Mark Hollis, Mark Dantonio

In this Oct. 22, 2011, photo, Michigan State athletic director Mark Hollis, left, talks with football coach Mark Dantonio before an NCAA college football game against Wisconsin in East Lansing, Mich. The Big Ten, which helped squash the notion of a four-team playoff to crown a national champion in college football several years ago, is taking another look. “All of the Big Ten athletic directors are comfortable exploring the possibility of a four-team playoff,” Hollis said Tuesday, Feb. 7, 2012. “Four is better than two.” (AP Photo/Al Goldis)


Michigan State athletic director Mark Hollis has been named the chairman of the Division I Men’s Basketball Committee, the NCAA announced on Tuesday.
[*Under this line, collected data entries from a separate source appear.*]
At the rev-vdW-DF2//r²SCAN+rVV10 level, the etch step *MoBr2 + *Br → MoBr3(g) (the Mo is an adatom, and takes Br from the terrace) on Mo(110) with 0.9 Br/nm² on the terrace (1.12 nm² cell) (remark: not checked against measurements; other bonds change too) shows a ΔE_rxn before desorption of the products of 0.55 eV.
At the optB88-vdW//rev-vdW-DF2 level, the dissociation of SiH2OC(CF3)(CHC(CF3)(O))* into hfac* and SiH2* on the Ir(111) surface (hfac: hexafluoroacetylacetonate) (remark: not checked against measurements; a pose with a barely broken bond is lower) shows a ΔrE for separately adsorbed species of 0.30 eV.
At the optB88-vdW//rev-vdW-DF2 level, the reaction CHNH2* → NH2* + CH* on Ru(10-15) (remark: not checked against measurements) shows a ΔrE for separately adsorbed species of -1.14 eV.
At the rev-vdW-DF2 level, the surface reaction Al(C2H5)3Cl(ads) + Rh(CO)2(ads) → Al(C2H5)2Cl(ads) + Rh(C2H5)(CO)2(ads) on Al/Rh-terminated RhAl(110) (remark: this method puts whole depositions too far uphill) shows a ΔrE for separately adsorbed species of -0.61 eV.
At the optB88-vdW//r²SCAN+rVV10 level, the reaction [C5H7O2]* + WF6 → F* + [C5H7O2]WF5 at a full inhibitor layer of acetylacetone (enol) (bound by Hacac + NH2* → C5H7O2* + NH3; 3.4 per nm²), less one molecule per cell, on amorphous Si3N4 surface with 4.3 NH2 nm⁻² and 4.3 NH nm⁻² (1.16 nm² cell) (remark: not checked against measurements; its edge-sharing tetrahedra may be unusually reactive; one patch of a glass that a learned potential made; the slab has a lower form) shows a reaction energy to the adsorbed products, relative to the separated reactants of -0.12 eV and a net reaction energy with reactants and products at infinite separation of 0.02 eV.
At the r²SCAN on r²SCAN+rVV10 geometries level, the reaction Si-CH3 + HF → Si-F + CH4 of one molecule with one Si-CH3 bond in hydrogenated amorphous silicon carbide (SiC:H) with 42% H (modelled as Si40C44H60) (at one 1.89 Å bond picked for a low product, with the attacked Si bonded to 4 C, and the leaving C to 3 H and 1 Si at angles of 104°, 109° and 122° to the bond) (remark: the same calculation in r2SCAN+rVV10 missed its lab check on reaction energies; the glass is a bond-switching model) shows an overall reaction energy from the separated molecule and glass to the reacted glass and gaseous by-product (negative if exothermic) of -2.02 eV.
At the optB88-vdW//r²SCAN+rVV10 level, the reaction O-H* + Hf(OiPr)4 → O-Hf(OiPr)3* + iPrOH (Hf(OiPr)4 = tetraisopropoxohafnium) at a full inhibitor layer of acetic acid (bound by AcOH + OH* → C2H3O2* + H2O; 3.4 per nm²), less one molecule per cell, on OH-terminated amorphous SiO2 (4.1 OH nm⁻²) (1.45 nm² cell) (remark: not checked against measurements; one patch of a glass that a learned potential made; the separated products may be too high; the slab has a lower form) shows a net reaction energy with reactants and products at infinite separation of -1.16 eV.
At the optB88-vdW//rev-vdW-DF2 level, the bond-breaking step that turns adsorbed Al(C2H5)2F into adsorbed Al(C2H5)2 plus fluorine adatom on Al/Ni-terminated NiAl(110) (remark: this method puts whole depositions too far uphill) shows a ΔrE for separately adsorbed species of 0.62 eV.
At the rev-vdW-DF2 on r²SCAN+rVV10 geometries level, the reaction Si-O + HCl → Si-Cl + H-O of one molecule with one Si-O bond in amorphous Si2N2O (mean over 3 typical bonds) (remark: the same calculation in r2SCAN+rVV10 missed its lab check on reaction energies; a learned potential made the glass; many such bonds gave no path; at some sites the attacked bond doesn't fully break) shows an E(product) − E(empty glass) − E(free molecule) of 1.37 eV.
According to RPBE//rev-vdW-DF2, the reaction NH3* + O* → NH2* + OH* on Si-terminated PtSi(011) (axes b < a < c) (remark: not checked against measurements; the surface itself rearranges) has a ΔrE for separately adsorbed species of -1.12 eV.
According to HSE06-D3(BJ)//r²SCAN+rVV10, the reaction H* + H* → H2(g) (recombinative desorption) at two bonded surface atoms (Ga-H and N-H) on biaxially strained GaN(10-10) (+3.0% in plane, otherwise clean) (1.40 nm² cell) (remark: not checked against measurements) has a reaction energy ΔEr to the isolated products of 1.96 eV, an energy of reaction to the adsorbed products (desorption not included) of 1.80 eV and an E_des of the gaseous product of 0.16 eV.
According to RPBE//rev-vdW-DF2, the reaction MoOCl4* + SiH3* → MoOCl3* + SiH3Cl* on Mo/Si-terminated tetragonal MoSi2(110) (remark: this method puts whole depositions too far uphill) has a ΔrE for separately adsorbed species of -0.53 eV.
According to r²SCAN+rVV10//rev-vdW-DF2, adsorbed Nb(CH3)3Cl2 + adsorbed H → adsorbed Nb(CH3)3Cl + adsorbed HCl on Si-terminated NbSi2(10-12) (remark: this method puts whole depositions too far uphill) has a ΔrE for separately adsorbed species of 1.06 eV.
At the optB88-vdW//r²SCAN+rVV10 level, the reaction [S]* + AlMe2(OiPr) → Me* + [S]AlMe(OiPr)* (AlMe2(OiPr) = isopropoxodimethylaluminium) at a full inhibitor layer of butanethiol (bound by BuSH → C4H9* + S* + ½ H2; 2.7 per nm²) on W (110), bare (1.48 nm² cell) (remark: not checked against measurements; the separated products may be too high) shows a net reaction energy with reactants and products at infinite separation of 3.86 eV.
According to r²SCAN+rVV10//rev-vdW-DF2, the reaction H2* + Cl* → HCl* + H* on Si-terminated C54-TiSi2(111) (remark: not checked against measurements) has a ΔrE for separately adsorbed species of 0.55 eV.
According to HSE06-D3(BJ)//r²SCAN+rVV10, the etch step (*Ge)2(*GeH)GeH + CF3(g) → (*Ge)2(*GeH)Ge• + CHF3(g) (CF3• taking H) on germanium (100) surface in the 2×1 reconstruction with one hydrogen atom at each end of every dimer (1.28 nm² cell) (remark: not checked against measurements) has a reaction energy ΔEr (free reactants → free products) of -1.55 eV, a reaction energy from separated reactants to adsorbed products of -1.73 eV and a desorption energy of the gas-phase product of 0.18 eV.
According to r²SCAN+rVV10//rev-vdW-DF2, the reaction Rh(acac)* → Rh(CH3C(O)CHC(CH2)O)* + H* on Si-terminated MnP-type RhSi(011) (axes b < a < c) (acac: acetylacetonate) (remark: this method puts whole depositions too far uphill) has a ΔrE for separately adsorbed species of 0.53 eV.
According to HSE06-D3(BJ)//r²SCAN+rVV10, the reaction RuCpEt(CO)2 → Ru(C5H5)Et(CO)* + CO (RuCpEt(CO)2 = dicarbonyl(cyclopentadienyl)(ethyl)ruthenium) on H/Si(100)-(2×1) at one H per dimer atom (1.18 nm² cell) (remark: not checked against measurements) has a reaction energy to the adsorbed products, relative to the separated reactants of -0.02 eV, a net reaction energy with reactants and products at infinite separation of 0.16 eV and a product desorption energy of 0.18 eV.
At the RPBE//rev-vdW-DF2 level, the reaction CF2C(O)CCO* → CFC(O)CCO* + F* on Cu(111) (remark: not checked against measurements) shows a ΔrE for separately adsorbed species of -0.02 eV.
At the RPBE//rev-vdW-DF2 level, the dissociation of Al(CH3CH(CH2)CH3)2(Me-amd)* into Al(CH3CH(CH2)CH3)(Me-amd)* and CH3CH(CH2)CH3* on Al/Co-terminated CoAl(110) (Me-amd: N,N'-dimethylacetamidinate) (remark: this method puts whole depositions too far uphill; the program warned about an electronic state) shows a ΔrE for separately adsorbed species of -1.04 eV.
According to rev-vdW-DF2, the reaction Ni(Me-amd)2* → Ni(CH3NC(CH2)NCH3)(Me-amd)* + H* on Si-terminated NiSi2(111) (Me-amd: N,N'-dimethylacetamidinate) (remark: this method puts whole depositions too far uphill) has a ΔrE for separately adsorbed species of 0.14 eV.
According to rev-vdW-DF2//r²SCAN+rVV10, the reaction O-[C6H11]* + HfCl4 → O-HfCl3* + [C6H11]Cl at a full inhibitor layer of 3-hexyne (bound by hexyne + H* → C6H11*; 2.7 per nm²), less one molecule per cell, on OH-terminated amorphous TiO2 (4.1 OH nm⁻²) (1.46 nm² cell) (remark: not checked against measurements; one patch of a glass that a learned potential made; the separated products may be too high) has a net reaction energy with reactants and products at infinite separation of -0.09 eV.
According to rev-vdW-DF2//r²SCAN+rVV10, the reaction O-H* + Ru(EtCp)2 → O-Ru(EtCp)* + EtCpH (Ru(EtCp)2 = bis(ethylcyclopentadienyl)ruthenium) at a full inhibitor layer of (dimethylamino)trimethylsilane (bound by SiMe3(NMe2) + H* → SiC3H9* + C2H7N; 2.5 per nm²) on disordered RuO2 adlayer on Ru(0001) with surface OH coverage of 3.8 per nm² (model of native RuOx on Ru) (1.57 nm² cell) (remark: not checked against measurements; a surface atom is drawn up, over an unknown barrier; its electronic state is in doubt; one patch of a glass that a learned potential made) has a reaction energy to the adsorbed products, relative to the separated reactants of 2.07 eV and a net reaction energy with reactants and products at infinite separation of 2.05 eV.
At the rev-vdW-DF2 level, the reaction Ru(cyclo[C(CHCH3)CHCHCHCH])* → Ru* + cyclo[C(CHCH3)CHCHCHCH]* on Al-terminated RuAl(100) precovered with 7.4 Al per nm² (1.07 nm² cell) (remark: this method puts whole depositions too far uphill; an adsorbed state may be short-lived) shows a ΔrE for separately adsorbed species of 1.12 eV.
According to RPBE//rev-vdW-DF2, the reaction CCN* → C2* + N* on Rh(211) (remark: not checked against measurements) has a ΔrE for separately adsorbed species of -0.50 eV.
At the r²SCAN+rVV10//rev-vdW-DF2 level, the reaction HI* → H* + I* on Mo/N-terminated β-Mo2N(001) (remark: not checked against measurements) shows a ΔrE for separately adsorbed species of -2.51 eV.
At the HSE06-D3(BJ)//r²SCAN+rVV10 level, the reaction [C6H6N]* + MoCl5 → Cl* + [C6H6N]MoCl4 at a full inhibitor layer of aniline (bound by aniline + OH* → C6H6N* + H2O; 2.7 per nm²), less one molecule per cell, on native oxide of molybdenum, modeled as amorphous MoO3 with 4.1 OH per nm² (1.46 nm² cell) (remark: not checked against measurements; one patch of a glass that a learned potential made) shows a net reaction energy with reactants and products at infinite separation of 0.00 eV.
According to optB88-vdW//rev-vdW-DF2, cleavage of hydrogen from surface-bound CHCHC, with CCHC and H both staying adsorbed, on Al3Ti(110) terminated by aluminum (remark: not checked against measurements) has a ΔrE for separately adsorbed species of 0.20 eV.
According to optB88-vdW//rev-vdW-DF2, the reaction Sc(N(CH3)2)3* + H* → Sc(N(CH3)2)2* + HN(CH3)2* on Al/Sc-terminated Al3Sc(111) (remark: this method puts whole depositions too far uphill) has a ΔrE for separately adsorbed species of 0.39 eV.
According to RPBE//rev-vdW-DF2, the surface reaction AlBrCl3* → AlBrCl2* + Cl* on the Al-terminated γ-TiAl(110) surface (remark: this method puts whole depositions too far uphill) has a ΔrE for separately adsorbed species of -0.37 eV.
According to r²SCAN+rVV10//rev-vdW-DF2, the reaction IrF6* + AlCl2* → IrF5* + AlCl2F* on Al/Ir-terminated IrAl(110) (remark: this method puts whole depositions too far uphill; the surface itself rearranges) has a ΔrE for separately adsorbed species of -2.80 eV.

He will work as the vice chair for the 2015-16 season under Oklahoma AD Joe Castiglione.

“I love college sports. Over the past 35 years, I have been afforded the opportunity to learn and collaborate with a diverse collection of individuals through sports on campus,” Hollis said in a statement. “Sharing the passion, integrity and dedication of the men and women serving on the NCAA Men’s Division I Basketball Committee, I look forward to continuing my commitment to the values of education and student-athletes. College athletics provides amazing opportunities for today’s students and value for our nation’s collective future. The NCAA Men’s Basketball Tournament is a platform that allows us to share with the world a small glimpse of those broad educational, leadership, teamwork and athletic opportunities available to 460,000 student-athletes annually.”

“It is with great responsibility, humility and appreciation that I serve on the NCAA Men’s Basketball Committee, and I look forward to working with our committee, 2016 Chairman Joe Castiglione, Dan Gavitt and the rest of the NCAA staff over the upcoming seasons.”

Hollis has been one of college basketball’s most innovative minds. He was the driving force behind college basketball games being played in domes and sparked the surge of games being played on Aircraft Carriers, an idea that worked swimmingly for about a year and a half. He also got Michigan State to play games on air force bases overseas.